• [Work to complete]:
Transcribe the records below exactly as written, from the opening line through the line that contains "When P substituting".

• [Listed entries]:
DFT results

When L12 ZrPt3(111) (6.9 Å thick) is calculated with PBEsol, the density of states N(E) averaged over approximately EF ± 0.2 eV is 0.663 states/eV per atom.
We ran WC on NaSr3PbB3N6 in R-3m (remark: doubtful: it includes the strain energy of another functional's geometry) and found that its ΔHf is -0.89 eV per atom.
We ran r2SCAN on TiNb2(001) in #63 (9.5 Å thick) and found that its density of states N(E) averaged over approximately EF ± 0.2 eV is 1.355 states/eV per atom.
When P substituting for As in BaCuAs in I41md (1 in 10) is calculated with HSE06, the substitution energy E_sub is 0.16 eV.
As measured, SnSSe (alloy, P-3m1) has a band gap of 1.59 eV (nanostructure, diffuse reflectance). We ran r2SCAN on As at the Se position in SnSSe in #24 (25% As doping) and found that its calculated max. energy gap near EF is 0.968 eV and its calculated HOMO-LUMO energy gap ΔEHL is 0.968 eV.
When ZrVSb(100) in #139 (8.0 Å thick) is calculated with PET-OMAD-S (machine-learned potential), the surface formation energy is 1.57 J/m2.
When a neutral C-site vacancy (next to 3 Mo and 3 Ti) in Ti2ZrMoC4 in #160 (32-atom supercell, referenced to the pure elements) is calculated with HSE06 (remark: doubtful: it includes the strain energy of another functional's geometry), the E_form is -0.28 eV.
When Rb3NbS2Te2 in #42 is calculated with PBEsol, the Debye temperature (elastic) is 119.7 K.
We ran PBEsol on TlCoCl3(10-10) in #194 (11.7 Å thick) and found that its surface formation energy is 0.07 J/m2.
We ran HSE06 on a (11-20) surface slab of RhCo3Pt (about 8 Å thick, with iridium in place of the outermost rhodium) and found that its magnetic moment is 1.43 Bohr magnetons per atom.
When CdZn2S2Te(11-20) in #156 (10.2 Å thick) is calculated with HISS (remark: doubtful: it includes the strain energy of another functional's geometry), the surface formation energy is 0.31 J/m2.
We ran SCAN on an isolated sheet of ZrS3 and found that its IP is 6.33 eV.
When Pd8Si2P in #2 is calculated with r2SCAN-L, the density of states N(E) averaged over approximately EF ± 0.4 eV is 0.333 states/eV per atom.
When Au3Cu2In(010) in #65 (12.9 Å thick) is calculated with WC, the density of states N(E) averaged over approximately EF ± 0.2 eV is 0.302 states/eV per atom.
When FeCo4Al3 in P4/mmm is calculated with LDA, the density of states N(E) averaged over approximately EF ± 0.4 eV is 0.583 states/eV per atom, the spin polarisation of the electronic states near the Fermi level is -16.75 % and the maximum site-projected spin moment is 2.696 Bohr magnetons.
We ran PBEsol on Tl2ZnSiTe4(100) in #121 (16.7 Å thick) and found that its E_vac − E_CBM is 4.65 eV.
We ran HSE06 on a neutral vanadium-site vacancy in TaVN in #156 (supercell of 27 atoms) and found that its density of states N(E) averaged over approximately EF ± 0.4 eV is 0.374 states/eV per atom.
When the (100) surface of CaY3Zr2N6 in C2/m (21.3 Å film) is calculated with MS-PBEl (remark: doubtful: it includes the strain energy of another functional's geometry), the surface formation energy is 1.14 J/m2.
We ran r2SCAN+rVV10 on Co2Al3(10-11) in #166 (4.7 Å thick) and found that its density of states N(E) averaged over approximately EF ± 0.2 eV is 0.388 states/eV per atom and its maximum site-projected spin moment is 1.863 Bohr magnetons.
In experiments on Ti3Ga (P63/mmc), the volume is 16.54 Å³/atom (diffraction). When Ti3Ga in #221 is calculated with PBEsol, the volume per atom is 15.7 Å³/atom.
When Nb3WMo4 in #123 is calculated with HSE06, the density of states N(E) averaged over approximately EF ± 0.4 eV is 0.476 states/eV per atom.
We ran r2SCAN on a neutral Ge self-interstitial in La2Co2GeSi in #99 (24-atom supercell, referenced to the pure elements) (remark: doubtful) and found that its E_form is 1.28 eV.
In experiments on bulk WB2 (P63/mmc), the band gap is 0 eV (metallic, no gap). When WB2(11-20) in #166 (7.5 Å thick) is calculated with HSE06, the calculated E_gap is 0.00 eV.
We ran HSE06 on ThPt2Si2 in #69 and found that its calculated E_gap is 0.00 eV.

First-principles data

When FeCo2Al4 [I4/mmm, #139] is calculated with r²SCAN (remark: doubtful), the elastic stiffness constant C13 is 78.29 GPa, the elastic stiffness constant C33 is 230.9 GPa, the elastic stiffness constant C44 is 118.2 GPa, the maximum site-projected spin moment is 1.452 Bohr magnetons, the Poisson's ratio (Hill) is 0.192 and the longitudinal sound speed in the polycrystalline material is 7.273 km/s.

When GaB2NP2 [P3m1, #156] (constrained to the GaB2NAs2 lattice) is calculated with PBEsol, the elastic stiffness constant C13 is 14.52 GPa, the elastic stiffness constant C33 is 282.8 GPa, the elastic stiffness constant C44 is 96.37 GPa, the Poisson's ratio (Hill) is 0.099, the longitudinal sound speed in the polycrystalline material is 8.408 km/s and the transverse elastic wave velocity in the polycrystal is 5.611 km/s.

When YSbO4 [I41/amd, #141] is calculated with r²SCAN, the elastic stiffness constant C13 is 92.80 GPa, the elastic stiffness constant C33 is 287.6 GPa, the elastic stiffness constant C44 is 55.35 GPa, the Poisson's ratio (Hill) is 0.337, the longitudinal sound speed in the polycrystalline material is 6.213 km/s and the transverse elastic wave velocity in the polycrystal is 3.081 km/s.

We ran HSE06 on HfTiNbPb [P4mm] and found that its elastic stiffness constant C13 is 88.25 GPa, its elastic stiffness constant C33 is 184.4 GPa, its elastic stiffness constant C44 is 70.13 GPa, its Poisson's ratio (Hill) is 0.302, its longitudinal sound speed in the polycrystalline material is 4.292 km/s and its transverse elastic wave velocity in the polycrystal is 2.285 km/s.

When NbPt2Ni [I4/mmm, #139] is calculated with GAM, the elastic stiffness constant C13 is 162.3 GPa, the elastic stiffness constant C33 is 325.0 GPa, the elastic stiffness constant C44 is 152.7 GPa, the Poisson's ratio (Hill) is 0.274, the longitudinal sound speed in the polycrystalline material is 4.912 km/s and the transverse elastic wave velocity in the polycrystal is 2.740 km/s.

When Eu2In6Cd [P-3m1, #164] is calculated with PBEsol, the elastic stiffness constant C13 is 38.08 GPa, the elastic stiffness constant C33 is 68.00 GPa, the elastic stiffness constant C44 is 16.19 GPa, the maximum site-projected spin moment is 6.885 Bohr magnetons, the Poisson's ratio (Hill) is 0.348 and the longitudinal sound speed in the polycrystalline material is 2.984 km/s.

When LaZrNbO6 [P-31c] (on the lattice of LaTiNbO6) is calculated with r²SCAN, the elastic stiffness constant C13 is 134.9 GPa, the elastic stiffness constant C33 is 187.3 GPa, the elastic stiffness constant C44 is 65.66 GPa, the Poisson's ratio (Hill) is 0.368, the longitudinal sound speed in the polycrystalline material is 6.672 km/s and the transverse elastic wave velocity in the polycrystal is 3.049 km/s.

When Sc2Al2GaN5 [R-3m, #166] is calculated with r²SCAN, the elastic stiffness constant C13 is 91.28 GPa, the elastic stiffness constant C33 is 535.2 GPa, the elastic stiffness constant C44 is 128.4 GPa, the Poisson's ratio (Hill) is 0.241, the longitudinal sound speed in the polycrystalline material is 9.511 km/s and the transverse elastic wave velocity in the polycrystal is 5.555 km/s.

When Ta2MnPt9 [P4/mmm, #123] (constrained to the Zr2MnPt9 lattice) is calculated with r²SCAN, the elastic stiffness constant C13 is 167.6 GPa, the elastic stiffness constant C33 is 323.4 GPa, the elastic stiffness constant C44 is 118.0 GPa, the maximum site-projected spin moment is 4.434 Bohr magnetons, the Poisson's ratio (Hill) is 0.299 and the longitudinal sound speed in the polycrystalline material is 4.372 km/s.

When 1T-VSeS is calculated with r2SCAN+rVV10, the elastic stiffness constant C13 is 15.10 GPa, the elastic stiffness constant C33 is 44.10 GPa, the elastic stiffness constant C44 is 14.18 GPa and the Poisson's ratio (Hill) is 0.220.

When RuNiAl2 [P4/mmm, #123] is calculated with PBEsol, the elastic stiffness constant C13 is 125.8 GPa, the elastic stiffness constant C33 is 336.0 GPa, the elastic stiffness constant C44 is 116.1 GPa, the Poisson's ratio (Hill) is 0.262, the longitudinal sound speed in the polycrystalline material is 6.896 km/s and the transverse elastic wave velocity in the polycrystal is 3.919 km/s.

We ran PBEsol on VZn5Ag2 [I4/mmm, #139] and found that its elastic stiffness constant C13 is 92.89 GPa, its elastic stiffness constant C33 is 153.1 GPa, its elastic stiffness constant C44 is 67.01 GPa, its maximum site-projected spin moment is 0.655 Bohr magnetons, its Poisson's ratio (Hill) is 0.322 and its longitudinal sound speed in the polycrystalline material is 4.610 km/s.

We ran PBEsol on Cd5OS4 [I-4m2, #119] and found that its elastic stiffness constant C13 is 61.23 GPa, its elastic stiffness constant C33 is 71.23 GPa, its elastic stiffness constant C44 is 22.75 GPa, its Poisson's ratio (Hill) is 0.388, its longitudinal sound speed in the polycrystalline material is 4.171 km/s and its transverse elastic wave velocity in the polycrystal is 1.787 km/s.

When Ir2Si [I4/mmm] (on the lattice of Pt2Si) is calculated with PBEsol, the elastic stiffness constant C13 is 140.3 GPa, the elastic stiffness constant C33 is 300.8 GPa, the elastic stiffness constant C44 is 45.76 GPa and the Poisson's ratio (Hill) is 0.382.

We ran PBEsol on IrPd [I41/amd, #141] (constrained to the IrNi lattice) and found that its elastic stiffness constant C13 is 463.7 GPa, its elastic stiffness constant C33 is 823.1 GPa, its elastic stiffness constant C44 is 273.5 GPa, its Poisson's ratio (Hill) is 0.328, its longitudinal sound speed in the polycrystalline material is 6.677 km/s and its transverse elastic wave velocity in the polycrystal is 3.376 km/s.

We ran PBEsol on ytterbium orthoniobate [I41/amd, #141] and found that its elastic stiffness constant C13 is 91.73 GPa, its elastic stiffness constant C33 is 281.1 GPa, its elastic stiffness constant C44 is 20.64 GPa, its Poisson's ratio (Hill) is 0.378, its longitudinal sound speed in the polycrystalline material is 5.490 km/s and its transverse elastic wave velocity in the polycrystal is 2.435 km/s.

• [Exercise solution]:
DFT results

When L12 ZrPt3(111) (6.9 Å thick) is calculated with PBEsol, the density of states N(E) averaged over approximately EF ± 0.2 eV is 0.663 states/eV per atom.
We ran WC on NaSr3PbB3N6 in R-3m (remark: doubtful: it includes the strain energy of another functional's geometry) and found that its ΔHf is -0.89 eV per atom.
We ran r2SCAN on TiNb2(001) in #63 (9.5 Å thick) and found that its density of states N(E) averaged over approximately EF ± 0.2 eV is 1.355 states/eV per atom.
When P substituting for As in BaCuAs in I41md (1 in 10) is calculated with HSE06, the substitution energy E_sub is 0.16 eV.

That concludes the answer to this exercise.